* **TEXT SEGMENT**
Hadoop – Think Big
The data revolution has started. Or has it?
The price for storage has fallen in recent years – even one GB
of SSD storage is expected to fall below a dollar by the
end of 2012. Clusters with thousands of machines are no longer
the standard of big corporations only. With technologies like
Apache Hadoop and HBase, a “throw nothing away culture” has become
common. Data scientists are happily sifting through all that raw
data finding ever more valuable information and extracting
business-relevant pieces that provide competitive advantages.
Machine learning helps solve problems that even a few years ago
seemed intractable. The data revolution has started. Or has it?
Reading publications on big data today gives the impression that
development processes have to be reshaped: growing amounts of data
have to be stored to remain competitive. Projects that deal with
storing, analysing and visualising data are hyped all over the
place. When taking a closer look at individual solutions in
production today, the view gets much less coherent – often
solutions are built from several different pieces at varying
maturity. It is not unusual for developers to take longer than
originally estimated to put an architecture to work.

* **ACTION ITEM**
According to the Hadoop text above, by when is one GB of SSD storage expected to cost less than a dollar?

* **DATASET CONTENT**
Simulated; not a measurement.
{"formula": "Y2AgAl8", "space_group": "P4/mmm", "property": "optical response and colour of a metal", "method": {"name": "r²SCAN", "program": "dft", "known_error": "In our tests on 21 metals, its reflectance near 633 nm missed the measured one by 4 percentage points in the median, but by 19 to 28 in copper, TiN and AuAl₂, and in an earlier test by 38 in VN."}, "notes": ["The spectrum is that of independent particles, without local fields or spin–orbit coupling. The free electrons' damping isn't calculated, but taken as 0.1 eV. The transitions between bands are smeared by 0.1 eV, and their lifetimes, which would smooth peaks and dips, are left out.", "A reflectance is a flat surface's at normal incidence, and the colour is that of its mirror reflection in daylight. They and ε are means over polarisations. The film is free-standing and has that mean ε, and the sunlight is AM1.5G. The sphere is far smaller than the wavelength, and a value for a range is a mean over photon energy. The dip is the lowest clear local minimum from 390 to 750 nm, and its place is only rough.", "The lowest plasmon is taken as the first energy at which ε₁ rises through zero with an ε₂ under 2, or under 5 if that zero is sharp. The strongest peak of energy loss can lie far higher. Over 8 eV ε₁ often grazes zero, so the plasmon can be many eV wide, and another zero could have counted. Its energy hasn't been tested against measurement."], "structure": {"cell": {"a": 4.325, "c": 11.185}, "sites": [["Y", "2g", 0, 0, 0.3145], ["Ag", "1a", 0, 0, 0], ["Al", "2e", 0, 0.5, 0.5], ["Al", "2h", 0.5, 0.5, 0.3065], ["Al", "4i", 0, 0.5, 0.131]], "relaxed_in": "r²SCAN", "starting_structure": "a calculated one from the Alexandria database"}, "values": {"unscreened_plasma_energy_of_free_electrons_eV": 4.79, "least_unscreened_plasma_energy_over_polarisations_eV": 3.28, "polarisation_of_plasmon_and_onset": "across c", "lowest_plasmon_eV": 14.57, "interband_onset_eV": null, "reflectance_percent": {"450 nm": 65, "550 nm": 60, "633 nm": 54, "650 nm": 53}, "permittivity_at_633_nm": {"ε1": 8.3, "ε2": 26}, "dip_in_reflectance": {"wavelength_nm": 660, "reflectance_percent": 53}, "interband_ε2": {"0.5 eV": 53, "0.75 eV": 41, "1 eV": 27, "1.25 eV": 21, "1.5 eV": 25, "2 eV": 27, "3 eV": 21, "5 eV": 7.3}, "colour_CIELAB": {"L*": 81, "a*": -1, "b*": -5, "C*": 5}, "sunlight_absorbed_by_an_opaque_piece_percent": 38, "daylight_through_a_10_nm_film_percent": 14, "width_of_hyperbolic_range_eV": 0.0, "absorption_of_a_small_sphere_in_water_um2_per_um3": {"400 to 700 nm": 9.2, "700 to 1350 nm": 5.4}, "mean_interband_ε2_from_800_to_2500_nm": 31}, "ground_state": {"method": "r²SCAN", "program": "dft", "energy_above_hull_meV_per_atom": 72, "magnetic_order": "none"}, "notes_on_the_results": {"notes": ["The free electrons' plasma energy is 4.79 eV (5.4 across c and 3.3 along c). The plasmon is given for light polarised across c, where the crystal conducts best. That polarisation's ε₁ first rises through zero at 1.33 eV, but with an ε₂ of 18 that is too damped to count as a plasmon. The lowest zero that is sharp, or has little loss, is the plasmon at 14.57 eV.", "Up to 8 eV, the mean ε₂ of the transitions between bands has a local peak of 32 at 2.2 eV. For light polarised across c, the ε₂ of the transitions between bands is already over 1 at 0.3 eV, the lowest energy that is looked at, so no onset is given. A clear window, in which it stays under 1 just above the plasmon, is looked for only where the plasmon lies under 5 eV.", "At 633 nm, depending on the polarisation, it reflects 53% across c and 56% along c, a contrast of 3 points.", "The absorption of a small sphere of it in water has no strong, clear peak between 0.5 and 5 eV, but rises to 61 μm² per μm³ by 5 eV. The sphere's plasmon needs ε₁ near −3.5 and a small ε₂.", "From 0.49 eV to 1.32 eV, ε₁ is negative for one polarisation and positive for another. But to count as hyperbolic it has to be larger in size than ε₂ in both, and no such range is 0.05 eV wide. Within that stretch it comes nearest at 0.96 eV, where ε is −26 + 23i across c and 8.9 + 43i along c."]}, "run_times": {"this_property": ["r²SCAN single point with independent-particle optics (11 atoms, 294 k-points, 147-point k-mesh for the optics, 105 bands, k·p interpolation between the k-points): 58 s on 4 vCPUs (AMD EPYC)."]}}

* **RESPONSE TO THE EXERCISE**
By the end of 2012.